The Australian prime minister, Malcolm Turnbull, called her “an inspiration and a champion on and off the track.”
Elizabeth Cuthbert was born on April 20, 1938, in Merrylands, a suburb of Sydney, and she was reared in that area. She worked in her father’s plant nursery as a teenager while training in her spare time.
Cuthbert was extraordinarily shy but confident going into the 1956 Olympics.
“All I could say was ‘yes’ and ‘no’ when anybody interviewed me,” she recalled in a 2004 interview with The Herald Sun. “Being young and shy never held me back. It spurred me on. Nervousness was always a good sign. Adrenaline runs through your body.”
With injuries taking their toll in the years following her Melbourne triumphs, retirement loomed. And then everything changed one night in 1962. As she recounted it, she was trying to sleep when she heard a voice telling her to run again.
“I lay awake wondering what to do,” she told The Daily Telegraph of Sydney in 2000. “The voice came back again and again. Finally, I said, ‘O.K., you win. I’ll run again.’ As soon as I said that, this wonderful feeling came right through my body, and I was mentally keen to want to do something again.”
She believed it was the voice of God urging her on. Physically renewed and buoyed by her Christian faith, she returned for her final gold medal in the 400 at the 1964 Tokyo Games, her last race. Then came the personal battles beyond the track world that endeared her among Australians through the rest of her life.
Rhonda Gillam, a friend of Cuthbert’s who shared her Pentecostal faith, had been Cuthbert’s caregiver when she moved into a facility for the aging. She had a twin sister, Marie, and a brother, John. There was no immediate information about survivors.
When the Olympics returned to Australia with the Sydney Games in 2000, Cuthbert was in the public eye once more. She carried the torch around the track in the opening ceremony, her wheelchair pushed by her countrywoman Raelene Boyle, a three-time Olympic silver medalist in the sprints. The torch was ultimately passed to the Aboriginal sprinter Cathy Freeman, who lit the cauldron.
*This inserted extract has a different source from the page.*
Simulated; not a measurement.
{"formula": "RbNdW2O8", "space_group": "C2/c", "property": "surface energy and band edges", "of": {"face": "(1 1 0)", "termination": "O, with 2 O at 0.22 Å beneath it as cut"}, "method": {"name": "r²SCAN on a slab, with HSE06 for the band edges that are marked so", "program": "our DFT code", "known_error": "In our tests on ten faces, ionisation energies were on average 0.4 eV off in HSE06 and 0.8 in r²SCAN, and up to 1.1 and 1.7 too low (MgO), and seven faces' affinities 0.3 and 0.4 eV off on average, and up to 0.9 and 1.2; the surface energy is untested."}, "notes": ["The band edges are the crystal's own, and leave out the face's states in the gap.", "The cut breaks 7.7 W–O (1.95 to 2.11 Å), 3.9 Nd–O (2.72 Å) and 3.9 Rb–O (2.92 Å) bonds per nm², for the two new faces together.", "The band edges leave out the 4f levels of Nd, which may really lie in the gap and set the ionisation energy or the affinity.", "The slab is bare and stoichiometric. A learned potential (PET-OMat) chose its cut and starting positions, from which r²SCAN relaxed it, with its middle held. A reconstruction may have been missed.", "The values leave out spin–orbit coupling.", "The remaining notes are on the crystal's structure and ground state.", "Nd is calculated as trivalent, with its 4f electrons held in the core, so their moment and levels are left out. Its PAW file is pslibrary's, regenerated with an added f projector that was set by agreement with VASP.", "The gap in r²SCAN is usually too narrow, but the 4f levels that are left out, above all Pr's and Tb's, can really lie inside a wide gap, and make the real one narrower still.", "The ground state's values with spin–orbit coupling are our DFT code's without it, plus the changes that VASP finds in r²SCAN, since our DFT code can't add it with our PAW files that hold 4f electrons in the core."], "caution": "Some of these results are doubtful; see the notes after them.", "values": {"surface_energy_J_per_m2": 0.7, "ionisation_energy_eV": 7.53, "electron_affinity_eV": 3.3, "ionisation_energy_hse06_eV": 8.27, "electron_affinity_hse06_eV": 2.97, "gap_at_face_eV": 3.71, "filled_surface_states_above_valence_top_eV": 0.53, "tensile_surface_stress_averaged_over_directions_N_per_m": 1.2, "outer_atoms_move_out_from_slab_middle_A": {"O": 0.06}}, "structure": {"cell": {"a": 10.822, "b": 10.681, "c": 7.685, "beta": 130.58}, "sites": [["Rb", "4e", 0, 0.1974, 0.25], ["Nd", "4e", 0, 0.7729, 0.25], ["W", "8f", 0.1921, 0.4992, 0.7325], ["O", "8f", 0.0249, 0.3947, 0.9757], ["O", "8f", 0.132, 0.0751, 0.6926], ["O", "8f", 0.1869, 0.4302, 0.4366], ["O", "8f", 0.2326, 0.1563, 0.137]], "relaxed_in": "r²SCAN", "starting_structure": "a calculated one from the Materials Project", "slab": {"atoms": 72, "thickness_A": 19.5, "surface_cell": {"a": 7.69, "b": 7.6, "gamma": 62.4}}}, "ground_state": {"method": "r²SCAN", "program": "our DFT code", "energy_above_hull_meV_per_atom": 0, "magnetic_order_without_4f_moments": "none"}, "notes_on_the_results": {"notes": ["The surface stress isn't converged with thickness: a thinner slab gives 0.9 N/m."]}, "run_times": {"this_property": ["The learned potential PET-OMat, first guess at the structure, which DFT may not use (24 atoms): 19 s on 4 vCPUs (Intel Xeon).", "The learned potential PET-OMat, screening and relaxations of candidate slabs, 3 runs (at most 128 atoms): from 2.4 min (1 face) to 15 min (12 faces) on 16 vCPUs, summing to 23 min.", "Our DFT code, r²SCAN relaxation in a fixed cell, 5 runs (9 k-points, cell with vacuum): from 52 s (72 atoms, 8 steps) to 2.5 min (48 atoms, 13 steps) on 16 vCPUs (Intel Xeon), summing to 7.8 min.", "Our DFT code, r²SCAN relaxation in a fixed cell (48 atoms, 9 k-points, cell with vacuum, 8 steps): 5 s on one H100 GPU.", "Our DFT code, r²SCAN single point, 8 runs (cell with vacuum): from 15 s (48 atoms, 4 k-points) to 57 s (72 atoms, 9 k-points) on 16 vCPUs (Intel Xeon), summing to 3.8 min.", "Our DFT code, r²SCAN single point, 4 runs: from 12 s (24 atoms, 45 k-points) to 93 s (48 atoms, 9 k-points, cell with vacuum) on 4 vCPUs, summing to 2.5 min.", "Our DFT code, r²SCAN single point with band energies, 3 runs (72 atoms, 9 k-points, bands at 20 k-points, cell with vacuum): 72 to 97 s each on 16 vCPUs (Intel Xeon), summing to 4.0 min.", "Our DFT code, r²SCAN single point with band energies, 2 runs (24 atoms, bands at 1 k-point): 23 s (16 k-points) and 26 s (3×3×3 k-mesh) on 4 vCPUs (Intel Xeon).", "Our DFT code, HSE06 single point with band energies (24 atoms, 16 k-points, bands at 4 k-points): 1.9 min on 16 vCPUs (Intel Xeon).", "Our DFT code, HSE06 single point, 3 runs (48 atoms, 4 k-points, cell with vacuum): 13 to 25 min each on 16 vCPUs (Intel Xeon), summing to 51 min.", "Together these used 24 vCPU-hours and 5 s of an H100.", "These runs were for 3 cuts of its faces together."]}}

Freeman went on to win the women’s 400 meters, 36 years after Cuthbert had captured that event in Tokyo.
In the weeks that followed the Sydney Games, Cuthbert reveled in the adulation she had received there.
“To hear the roar of the crowd when I came out, I still get goose bumps when I think about it now,” she told The Herald Sun. “The reception was so loud and so loving.”